§ **Work instructions**: Each record is to be copied exactly as written.

[Opening Exercise inputs section]

Relaxed structures: ZrPtSSe3

In ZrPtSSe3, every Zr atom was replaced by Ti or Hf. Each began in the structure of ZrPtSSe3, and the atoms and the lattice relaxed within its symmetry.

ZrPtSSe3 (P3m1), relaxed in LDA (VASP):
{"group": "P3m1", "cell": {"a": 3.675, "c": 10.875}, "sites": [["Pt", "1b", "1/3", "2/3", 0.5004], ["S", "1a", 0, 0, 0.8633], ["Se", "1a", 0, 0, 0.3814], ["Se", "1c", "2/3", "1/3", 0.1425], ["Se", "1c", "2/3", "1/3", 0.6199], ["Zr", "1b", "1/3", "2/3", 0.9925]]}

ZrPtSSe3 (P3m1), relaxed in optB88-vdW (CP2K):
{"group": "P3m1", "cell": {"a": 3.754, "c": 11.612}, "sites": [["Pt", "1b", "1/3", "2/3", 0.5029], ["S", "1a", 0, 0, 0.8692], ["Se", "1a", 0, 0, 0.3875], ["Se", "1c", "2/3", "1/3", 0.1319], ["Se", "1c", "2/3", "1/3", 0.6184], ["Zr", "1b", "1/3", "2/3", 0.9901]]}

TiPtSSe3 (P3m1), relaxed in rVV10 (our DFT code):
{"group": "P3m1", "cell": {"a": 3.673, "c": 11.254}, "sites": [["Pt", "1b", "1/3", "2/3", 0.5017], ["S", "1a", 0, 0, 0.8761], ["Se", "1a", 0, 0, 0.378], ["Se", "1c", "2/3", "1/3", 0.1285], ["Se", "1c", "2/3", "1/3", 0.6259], ["Ti", "1b", "1/3", "2/3", 0.9898]]}

TiPtSSe3 (P3m1), relaxed in LDA (VASP):
{"group": "P3m1", "cell": {"a": 3.576, "c": 10.609}, "sites": [["Pt", "1b", "1/3", "2/3", 0.5001], ["S", "1a", 0, 0, 0.8712], ["Se", "1a", 0, 0, 0.3726], ["Se", "1c", "2/3", "1/3", 0.1357], ["Se", "1c", "2/3", "1/3", 0.6286], ["Ti", "1b", "1/3", "2/3", 0.9919]]}

TiPtSSe3 (P3m1), relaxed in optB88-vdW (CP2K):
{"group": "P3m1", "cell": {"a": 3.651, "c": 11.458}, "sites": [["Pt", "1b", "1/3", "2/3", 0.5034], ["S", "1a", 0, 0, 0.8767], ["Se", "1a", 0, 0, 0.3816], ["Se", "1c", "2/3", "1/3", 0.1243], ["Se", "1c", "2/3", "1/3", 0.6255], ["Ti", "1b", "1/3", "2/3", 0.9884]]}

HfPtSSe3 (P3m1), relaxed in r2SCAN+D3(BJ) (our DFT code):
{"group": "P3m1", "cell": {"a": 3.694, "c": 11.618}, "sites": [["Hf", "1b", "1/3", "2/3", 0.9917], ["Pt", "1b", "1/3", "2/3", 0.502], ["S", "1a", 0, 0, 0.8725], ["Se", "1a", 0, 0, 0.3889], ["Se", "1c", "2/3", "1/3", 0.1297], ["Se", "1c", "2/3", "1/3", 0.6153]]}

HfPtSSe3 (P3m1), relaxed in rVV10 (our DFT code):
{"group": "P3m1", "cell": {"a": 3.758, "c": 11.563}, "sites": [["Hf", "1b", "1/3", "2/3", 0.9911], ["Pt", "1b", "1/3", "2/3", 0.5019], ["S", "1a", 0, 0, 0.8709], ["Se", "1a", 0, 0, 0.3853], ["Se", "1c", "2/3", "1/3", 0.1322], ["Se", "1c", "2/3", "1/3", 0.6186]]}

HfPtSSe3 (P3m1), relaxed in LDA (VASP):
{"group": "P3m1", "cell": {"a": 3.658, "c": 11.024}, "sites": [["Hf", "1b", "1/3", "2/3", 0.9925], ["Pt", "1b", "1/3", "2/3", 0.5006], ["S", "1a", 0, 0, 0.8674], ["Se", "1a", 0, 0, 0.3822], ["Se", "1c", "2/3", "1/3", 0.138], ["Se", "1c", "2/3", "1/3", 0.6194]]}

HfPtSSe3 (P3m1), relaxed in optB88-vdW (CP2K):
{"group": "P3m1", "cell": {"a": 3.733, "c": 11.741}, "sites": [["Hf", "1b", "1/3", "2/3", 0.9901], ["Pt", "1b", "1/3", "2/3", 0.5032], ["S", "1a", 0, 0, 0.8725], ["Se", "1a", 0, 0, 0.3881], ["Se", "1c", "2/3", "1/3", 0.1277], ["Se", "1c", "2/3", "1/3", 0.6184]]}

TiPtSSe3 (P3m1), held on the lattice of ZrPtSSe3, relaxed in r2SCAN+D3(BJ) (our DFT code):
{"group": "P3m1", "cell": {"a": 3.712, "c": 11.507}, "sites": [["Pt", "1b", "1/3", "2/3", 0.5021], ["S", "1a", 0, 0, 0.8832], ["Se", "1a", 0, 0, 0.3883], ["Se", "1c", "2/3", "1/3", 0.1205], ["Se", "1c", "2/3", "1/3", 0.6162], ["Ti", "1b", "1/3", "2/3", 0.9897]]}

TiPtSSe3 (P3m1), held on the lattice of ZrPtSSe3, relaxed in rVV10 (our DFT code):
{"group": "P3m1", "cell": {"a": 3.774, "c": 11.454}, "sites": [["Pt", "1b", "1/3", "2/3", 0.5006], ["S", "1a", 0, 0, 0.8831], ["Se", "1a", 0, 0, 0.383], ["Se", "1c", "2/3", "1/3", 0.1246], ["Se", "1c", "2/3", "1/3", 0.6186], ["Ti", "1b", "1/3", "2/3", 0.9901]]}

TiPtSSe3 (P3m1), held on the lattice of ZrPtSSe3, relaxed in LDA (VASP):
{"group": "P3m1", "cell": {"a": 3.675, "c": 10.877}, "sites": [["Pt", "1b", "1/3", "2/3", 0.4966], ["S", "1a", 0, 0, 0.8822], ["Se", "1a", 0, 0, 0.377], ["Se", "1c", "2/3", "1/3", 0.1327], ["Se", "1c", "2/3", "1/3", 0.6173], ["Ti", "1b", "1/3", "2/3", 0.9942]]}

TiPtSSe3 (P3m1), held on the lattice of ZrPtSSe3, relaxed in optB88-vdW (CP2K):
{"group": "P3m1", "cell": {"a": 3.754, "c": 11.612}, "sites": [["Pt", "1b", "1/3", "2/3", 0.5029], ["S", "1a", 0, 0, 0.8824], ["Se", "1a", 0, 0, 0.387], ["Se", "1c", "2/3", "1/3", 0.1202], ["Se", "1c", "2/3", "1/3", 0.6192], ["Ti", "1b", "1/3", "2/3", 0.9882]]}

[Closing Exercise inputs section]

§ **Task output**:
Relaxed structures: ZrPtSSe3

In ZrPtSSe3, every Zr atom was replaced by Ti or Hf. Each began in the structure of ZrPtSSe3, and the atoms and the lattice relaxed within its symmetry.

ZrPtSSe3 (P3m1), relaxed in LDA (VASP):
{"group": "P3m1", "cell": {"a": 3.675, "c": 10.875}, "sites": [["Pt", "1b", "1/3", "2/3", 0.5004], ["S", "1a", 0, 0, 0.8633], ["Se", "1a", 0, 0, 0.3814], ["Se", "1c", "2/3", "1/3", 0.1425], ["Se", "1c", "2/3", "1/3", 0.6199], ["Zr", "1b", "1/3", "2/3", 0.9925]]}

ZrPtSSe3 (P3m1), relaxed in optB88-vdW (CP2K):
{"group": "P3m1", "cell": {"a": 3.754, "c": 11.612}, "sites": [["Pt", "1b", "1/3", "2/3", 0.5029], ["S", "1a", 0, 0, 0.8692], ["Se", "1a", 0, 0, 0.3875], ["Se", "1c", "2/3", "1/3", 0.1319], ["Se", "1c", "2/3", "1/3", 0.6184], ["Zr", "1b", "1/3", "2/3", 0.9901]]}

TiPtSSe3 (P3m1), relaxed in rVV10 (our DFT code):
{"group": "P3m1", "cell": {"a": 3.673, "c": 11.254}, "sites": [["Pt", "1b", "1/3", "2/3", 0.5017], ["S", "1a", 0, 0, 0.8761], ["Se", "1a", 0, 0, 0.378], ["Se", "1c", "2/3", "1/3", 0.1285], ["Se", "1c", "2/3", "1/3", 0.6259], ["Ti", "1b", "1/3", "2/3", 0.9898]]}

TiPtSSe3 (P3m1), relaxed in LDA (VASP):
{"group": "P3m1", "cell": {"a": 3.576, "c": 10.609}, "sites": [["Pt", "1b", "1/3", "2/3", 0.5001], ["S", "1a", 0, 0, 0.8712], ["Se", "1a", 0, 0, 0.3726], ["Se", "1c", "2/3", "1/3", 0.1357], ["Se", "1c", "2/3", "1/3", 0.6286], ["Ti", "1b", "1/3", "2/3", 0.9919]]}

TiPtSSe3 (P3m1), relaxed in optB88-vdW (CP2K):
{"group": "P3m1", "cell": {"a": 3.651, "c": 11.458}, "sites": [["Pt", "1b", "1/3", "2/3", 0.5034], ["S", "1a", 0, 0, 0.8767], ["Se", "1a", 0, 0, 0.3816], ["Se", "1c", "2/3", "1/3", 0.1243], ["Se", "1c", "2/3", "1/3", 0.6255], ["Ti", "1b", "1/3", "2/3", 0.9884]]}

HfPtSSe3 (P3m1), relaxed in r2SCAN+D3(BJ) (our DFT code):
{"group": "P3m1", "cell": {"a": 3.694, "c": 11.618}, "sites": [["Hf", "1b", "1/3", "2/3", 0.9917], ["Pt", "1b", "1/3", "2/3", 0.502], ["S", "1a", 0, 0, 0.8725], ["Se", "1a", 0, 0, 0.3889], ["Se", "1c", "2/3", "1/3", 0.1297], ["Se", "1c", "2/3", "1/3", 0.6153]]}

HfPtSSe3 (P3m1), relaxed in rVV10 (our DFT code):
{"group": "P3m1", "cell": {"a": 3.758, "c": 11.563}, "sites": [["Hf", "1b", "1/3", "2/3", 0.9911], ["Pt", "1b", "1/3", "2/3", 0.5019], ["S", "1a", 0, 0, 0.8709], ["Se", "1a", 0, 0, 0.3853], ["Se", "1c", "2/3", "1/3", 0.1322], ["Se", "1c", "2/3", "1/3", 0.6186]]}

HfPtSSe3 (P3m1), relaxed in LDA (VASP):
{"group": "P3m1", "cell": {"a": 3.658, "c": 11.024}, "sites": [["Hf", "1b", "1/3", "2/3", 0.9925], ["Pt", "1b", "1/3", "2/3", 0.5006], ["S", "1a", 0, 0, 0.8674], ["Se", "1a", 0, 0, 0.3822], ["Se", "1c", "2/3", "1/3", 0.138], ["Se", "1c", "2/3", "1/3", 0.6194]]}

HfPtSSe3 (P3m1), relaxed in optB88-vdW (CP2K):
{"group": "P3m1", "cell": {"a": 3.733, "c": 11.741}, "sites": [["Hf", "1b", "1/3", "2/3", 0.9901], ["Pt", "1b", "1/3", "2/3", 0.5032], ["S", "1a", 0, 0, 0.8725], ["Se", "1a", 0, 0, 0.3881], ["Se", "1c", "2/3", "1/3", 0.1277], ["Se", "1c", "2/3", "1/3", 0.6184]]}

TiPtSSe3 (P3m1), held on the lattice of ZrPtSSe3, relaxed in r2SCAN+D3(BJ) (our DFT code):
{"group": "P3m1", "cell": {"a": 3.712, "c": 11.507}, "sites": [["Pt", "1b", "1/3", "2/3", 0.5021], ["S", "1a", 0, 0, 0.8832], ["Se", "1a", 0, 0, 0.3883], ["Se", "1c", "2/3", "1/3", 0.1205], ["Se", "1c", "2/3", "1/3", 0.6162], ["Ti", "1b", "1/3", "2/3", 0.9897]]}

TiPtSSe3 (P3m1), held on the lattice of ZrPtSSe3, relaxed in rVV10 (our DFT code):
{"group": "P3m1", "cell": {"a": 3.774, "c": 11.454}, "sites": [["Pt", "1b", "1/3", "2/3", 0.5006], ["S", "1a", 0, 0, 0.8831], ["Se", "1a", 0, 0, 0.383], ["Se", "1c", "2/3", "1/3", 0.1246], ["Se", "1c", "2/3", "1/3", 0.6186], ["Ti", "1b", "1/3", "2/3", 0.9901]]}

TiPtSSe3 (P3m1), held on the lattice of ZrPtSSe3, relaxed in LDA (VASP):
{"group": "P3m1", "cell": {"a": 3.675, "c": 10.877}, "sites": [["Pt", "1b", "1/3", "2/3", 0.4966], ["S", "1a", 0, 0, 0.8822], ["Se", "1a", 0, 0, 0.377], ["Se", "1c", "2/3", "1/3", 0.1327], ["Se", "1c", "2/3", "1/3", 0.6173], ["Ti", "1b", "1/3", "2/3", 0.9942]]}

TiPtSSe3 (P3m1), held on the lattice of ZrPtSSe3, relaxed in optB88-vdW (CP2K):
{"group": "P3m1", "cell": {"a": 3.754, "c": 11.612}, "sites": [["Pt", "1b", "1/3", "2/3", 0.5029], ["S", "1a", 0, 0, 0.8824], ["Se", "1a", 0, 0, 0.387], ["Se", "1c", "2/3", "1/3", 0.1202], ["Se", "1c", "2/3", "1/3", 0.6192], ["Ti", "1b", "1/3", "2/3", 0.9882]]}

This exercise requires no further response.